TEXT PROVIDED -
Sunday, March 21, 2010

Unemployment is like Pregnancy because...

No I am NOT pregnant! (Although my shape may suggest otherwise.) For heaven's sake at 52 yrs old at least that is one thing I do NOT have to worry about. The photo is of my beautiful niece Jodi who has since given birth to an absolutely ravishing little girl. But I posted the picture to make a point.

When I was pregnant over 30 yrs ago one of my biggest sources of frustration was that as soon as my tummy started poking out it seemed to make people believe I'd utterly lost my brains. No one ever asked me what sort of books I had read recently or inquired about my opinion on current events. They stopped discussing plays or astronomy or the state of the nation. It seemed that the only kinds of conversation people had with me during those months focused on "how are you feeling?" and "when is your baby due?" Women wanted to touch my belly and/or regale me with stories of their own childbirth experiences. Men got either condescending or uncomfortable. Either way, it was like I was no longer the smart, interesting person I had been before with a multitude of interests. During that time of gestation I socially became a pod person, a vessel for making a new life. Nothing else. Or at least that was how it seemed at the time. I used to get down right cranky about it.

What does that have to do with now? It seems that lately nearly every person I know keeps asking me "How's the job search going?" TRUST ME on this, if I get a job I'll be shouting so loudly it will shake the earth. You will know. But I just can't handle the constant scrutiny about the process. After having applied for 120 different jobs across six states, having had over a dozen serious interviews and all too many very near misses I've had my hopes up and had them dashed too many times to count.

Sometimes I'm very zen about the whole process and truly believe that the universe is unfolding around me exactly as it is meant to. There are days when I feel all the way to my bones that God has a plan for me through all this that I just can't see.

Other times I sink down into a serious funk, feeling very discouraged, disappointed, and concerned about my continued lack of getting a job. I worry. I fret. I wonder what is going to become of my poor pathetic professional career. Especially since I seem to be doing all the right things that professionals tell job seekers they should do and still not getting results it gets frustrating.

WHAT IS REQUIRED -
Please answer these questions on the text about unemployment above.
1. Who is in the photo?
2. How did men react when the writer was pregnant?
3. How many jobs has the writer applied for, and across how many states?

RECORDED INFORMATION -
phase's energy over the monoclinic's at 0 K, against the heats of that change in hot HfO2 and ZrO2: 28% too high on 2 values (mark 30%); the change is 98% off. This missed our marks. Whether the dopants with which one lab found a high remanent polarisation (Y, La, Sr, Ba, Nd, Sm and Er) favour polar over monoclinic HfO2, at 6.25%, more than those with a low one (Al, Ga, In, Mg, Co and Ni): 42 of 42 pairs go the right way. This met our marks. The order within either group wasn't tested. Which way HfO2's phases move with more Y, Sr, Ba, Mg or Ce, against experiment: 5 of 6 go the right way. This met our marks. The wrong one is Mg's."], "members": [{"member": "n = 0 (Hf32O64)", "note": "Its own record lists a doubt.", "r²SCAN+rVV10": 47.1, "r²SCAN": 24.4, "PBEsol": 35.7, "LDA": 58.4, "HSE06": 9.7}, {"member": "n = 1 (Hf31CaO63)", "note": "Its own record lists a doubt.", "r²SCAN+rVV10": 48.2, "r²SCAN": 27.3, "PBEsol": 37.8, "LDA": 59.8, "HSE06": 13.2}], "agreement": {"margin": 2.0, "all methods": {"on_each_member's_sign": {"agree": 2, "disagree": 0}, "on_each_pair's_order": {"agree": 0, "disagree": 0, "too_close_to_tell": 1}}, "r²SCAN against r²SCAN+rVV10": {"on_each_member's_sign": {"agree": 2, "disagree": 0}, "on_each_pair's_order": {"agree": 0, "disagree": 0, "too_close_to_tell": 1}, "mean_difference": -21.8, "mean_absolute_difference_as_percent_of_the_mean_size": 45.8, "mean_absolute_difference_in_changes_between_members_as_percent_of_their_mean_size": null}, "PBEsol against r²SCAN+rVV10": {"on_each_member's_sign": {"agree": 2, "disagree": 0}, "on_each_pair's_order": {"agree": 0, "disagree": 0, "too_close_to_tell": 1}, "mean_difference": -10.9, "mean_absolute_difference_as_percent_of_the_mean_size": 22.9, "mean_absolute_difference_in_changes_between_members_as_percent_of_their_mean_size": null}, "LDA against r²SCAN+rVV10": {"on_each_member's_sign": {"agree": 2, "disagree": 0}, "on_each_pair's_order": {"agree": 0, "disagree": 0, "too_close_to_tell": 1}, "mean_difference": 11.4, "mean_absolute_difference_as_percent_of_the_mean_size": 24.0, "mean_absolute_difference_in_changes_between_members_as_percent_of_their_mean_size": null}, "HSE06 against r²SCAN+rVV10": {"on_each_member's_sign": {"agree": 2, "disagree": 0}, 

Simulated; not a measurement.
{"formula": "BiFeIrO6", "space_group": "P-31c", "property": "a calculation that gave no result", "of": {"calculation": "magnetocrystalline anisotropy", "settings": {"functional": "r2SCAN", "self-consistent": false}}, "method": {"name": "magnetocrystalline anisotropy, for the crystal as relaxed in r²SCAN+U (U = 2.5 eV on Fe)", "program": "dft"}, "notes": ["The remaining notes are on the crystal's structure and ground state.", "The magnetic orders were compared without spin–orbit coupling, which is strong on Ir, and can change which is lowest.", "r²SCAN+U can choose the wrong magnetic order, or give one to a crystal that really has none."], "caution": "The crystal's structure or ground state is in some doubt; see the notes after the results.", "structure": {"cell": {"a": 5.345, "c": 8.453}, "sites": [["Bi", "2c", "1/3", "2/3", 0.25], ["Fe", "2b", 0, 0, 0], ["Ir", "2d", "2/3", "1/3", 0.25], ["O", "12i", 0.0318, 0.3501, 0.6242]], "relaxed_in": "r²SCAN+U (U = 2.5 eV on Fe)", "starting_structure": "a calculated one from the Alexandria database"}, "ground_state": {"method": "r²SCAN+U", "program": "dft", "energy_above_hull_meV_per_atom": 122, "magnetic_order": "ferrimagnetic", "kind_of_order_is_decided_in_this_method": false}, "notes_on_the_results": {"notes": ["The anisotropy is not settled, since the spins' response to spin–orbit coupling comes out unstable. An unstable response may be the method's fault, or the calculated collinear order may be no minimum.", "The remaining notes are on the crystal's structure and ground state.", "The magnetic order is undecided, since the lowest states are too close to rank with confidence.", "The Ir ions lie on a symmetry axis and, by a rough count from the net moment, may have their d level partly filled. Uniform strains that split it led to no clearly lower state, but no run started from a Jahn–Teller distortion that alternates from ion to ion. So r²SCAN+U could have missed a gap that needs such a distortion, or an order of the orbitals or charges.", "The crystal comes out as a metal with its U, which suits insulators: a U favours moments, and an order of charges or orbitals that would open a gap can be missed.", "Spin–orbit coupling takes the ground state's density of states at the Fermi level from 0.25 to 0.36 per eV per atom."]}, "run_times": {"this_calculation": ["r²SCAN single point with force-theorem magnetic anisotropy, stopped by an error, 3 runs (18 atoms, 245 k-points, spin-polarised): 43 to 86 s each on 16 vCPUs (AMD EPYC), summing to 3.1 min."]}}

RESPONSE TO THE TASK -
1. The writer's niece Jodi.
2. They got either condescending or uncomfortable.
3. 120 jobs across six states.